The Linux 6.19 merge window brings several meaningful updates to the fast-growing IO_uring subsystem. Developers focused on both performance and maintainability this cycle. As a result, IO_uring now includes extensive code clean-ups that streamline the subsystem and reduce long-term technical debt. Additionally, support for mixed-size SQEs (Submission Queue Entries) has been added. This update improves flexibility for developers who depend on IO_uring for high-performance asynchronous I/O.
Moreover, IO_uring now offers zero-copy receive (ZCRX) updates, allowing applications to reduce memory overhead and lower data movement costs. This change directly benefits high-throughput workloads such as networking servers. The subsystem also gained improved ring initialization, making IO_uring setups more predictable and efficient. Furthermore, support for getsockname() and getpeername() expands IO_uring’s networking capabilities, allowing developers to query socket information without blocking traditional system calls.

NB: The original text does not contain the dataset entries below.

Relaxed structures: BaSrTiO4

One point defect at a time was put into BaSrTiO4: O vacancy (site 1 of 3); Ba-on-Sr antisite; Ba vacancy. The perfect cell has 35 atoms. Its lattice was held, and the atoms relaxed.

A neutral O vacancy (site 1 of 3) in BaSrTiO4 (I4mm), 35-atom cell, spin-polarized, relaxed in PBEsol (VASP):
{"group": "I4", "cell": {"a": 8.807, "c": 12.949}, "sites": [["Ba", "2a", 0, 0, 0.6428], ["Ba", "8c", 0.1026, 0.3051, 0.1475], ["O", "2a", 0, 0, 0.1566], ["O", "4b", 0, 0.5, 0.4963], ["O", "8c", 0.0972, 0.2987, 0.347], ["O", "8c", 0.098, 0.8046, 0.9899], ["O", "8c", 0.099, 0.8001, 0.497], ["O", "8c", 0.1031, 0.3011, 0.6549], ["Sr", "2a", 0, 0, 0.3626], ["Sr", "8c", 0.1055, 0.311, 0.8618], ["Ti", "2a", 0, 0, 0.0133], ["Ti", "8c", 0.1022, 0.3003, 0.498]]}

A neutral Ba-on-Sr antisite in BaSrTiO4 (I4mm), 35-atom cell, relaxed in PBEsol (VASP):
{"group": "I4", "cell": {"a": 8.807, "c": 12.949}, "sites": [["Ba", "2a", 0, 0, 0.5529], ["Ba", "2a", 0, 0, 0.8472], ["Ba", "8c", 0.1009, 0.3014, 0.3477], ["O", "2a", 0, 0, 0.0466], ["O", "2a", 0, 0, 0.3487], ["O", "4b", 0, 0.5, 0.1993], ["O", "8c", 0.0992, 0.7997, 0.196], ["O", "8c", 0.1003, 0.3087, 0.5486], ["O", "8c", 0.1009, 0.2999, 0.8546], ["O", "8c", 0.1015, 0.7978, 0.6964], ["Sr", "8c", 0.0971, 0.3, 0.0596], ["Ti", "2a", 0, 0, 0.1977], ["Ti", "8c", 0.1011, 0.3014, 0.6991]]}

A neutral Ba vacancy in BaSrTiO4 (I4mm), 35-atom cell, spin-polarized, relaxed in PBEsol (VASP):
{"group": "I4", "cell": {"a": 8.807, "c": 12.949}, "sites": [["Ba", "8c", 0.107, 0.3005, 0.1487], ["O", "2a", 0, 0, 0.1576], ["O", "2a", 0, 0, 0.8533], ["O", "4b", 0, 0.5, 0.4938], ["O", "8c", 0.0991, 0.8, 0.9976], ["O", "8c", 0.1019, 0.3144, 0.6498], ["O", "8c", 0.1022, 0.7967, 0.4921], ["O", "8c", 0.1046, 0.3069, 0.3473], ["Sr", "2a", 0, 0, 0.3657], ["Sr", "8c", 0.0951, 0.2961, 0.8584], ["Ti", "2a", 0, 0, 0.9985], ["Ti", "8c", 0.0966, 0.2951, 0.5034]]}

NVIDIA-Driven Enhancements to Block Layer P2P DMA
Moving to the block subsystem, Linux 6.19 introduces a significant set of improvements focused on peer-to-peer (P2P) DMA support. This work was primarily driven by NVIDIA engineer Leon Romanovsky, who addressed long-standing issues around MMIO memory handling in P2P DMA transfers involving block devices.
Previously, P2P DMA transfers routed through the host bridge were not marked correctly as MMIO memory. This caused several issues, including:
Incorrect or unnecessary CPU cache synchronization
Improper DMA mapping and unmapping operations
Missing IOMMU setup for MMIO-based memory regions
Linux 6.19 now resolves these flaws by enhancing MMIO memory recognition and improving P2P DMA mappings across both the block layer and NVMe drivers. This update is crucial for high-performance storage solutions, especially where GPUs or other accelerators interact directly with NVMe devices.
Additional Block Layer Improvements
Along with P2P DMA enhancements, the Linux 6.19 block subsystem includes several other noteworthy updates. The auto-integrity code has been improved, making integrity checking more reliable on modern storage devices. In addition, the kernel now speeds up polled I/O handling, which benefits latency-critical workloads.
The release also fixes blk-throttle issues for SSDs, ensuring more accurate I/O control. Support for caching zones, several MD (multiple device) fixes, and better use of per-CPU workqueues in Bcache contribute to overall stability and performance. Furthermore, the block tracing infrastructure now supports zoned devices, offering deeper visibility into device behavior.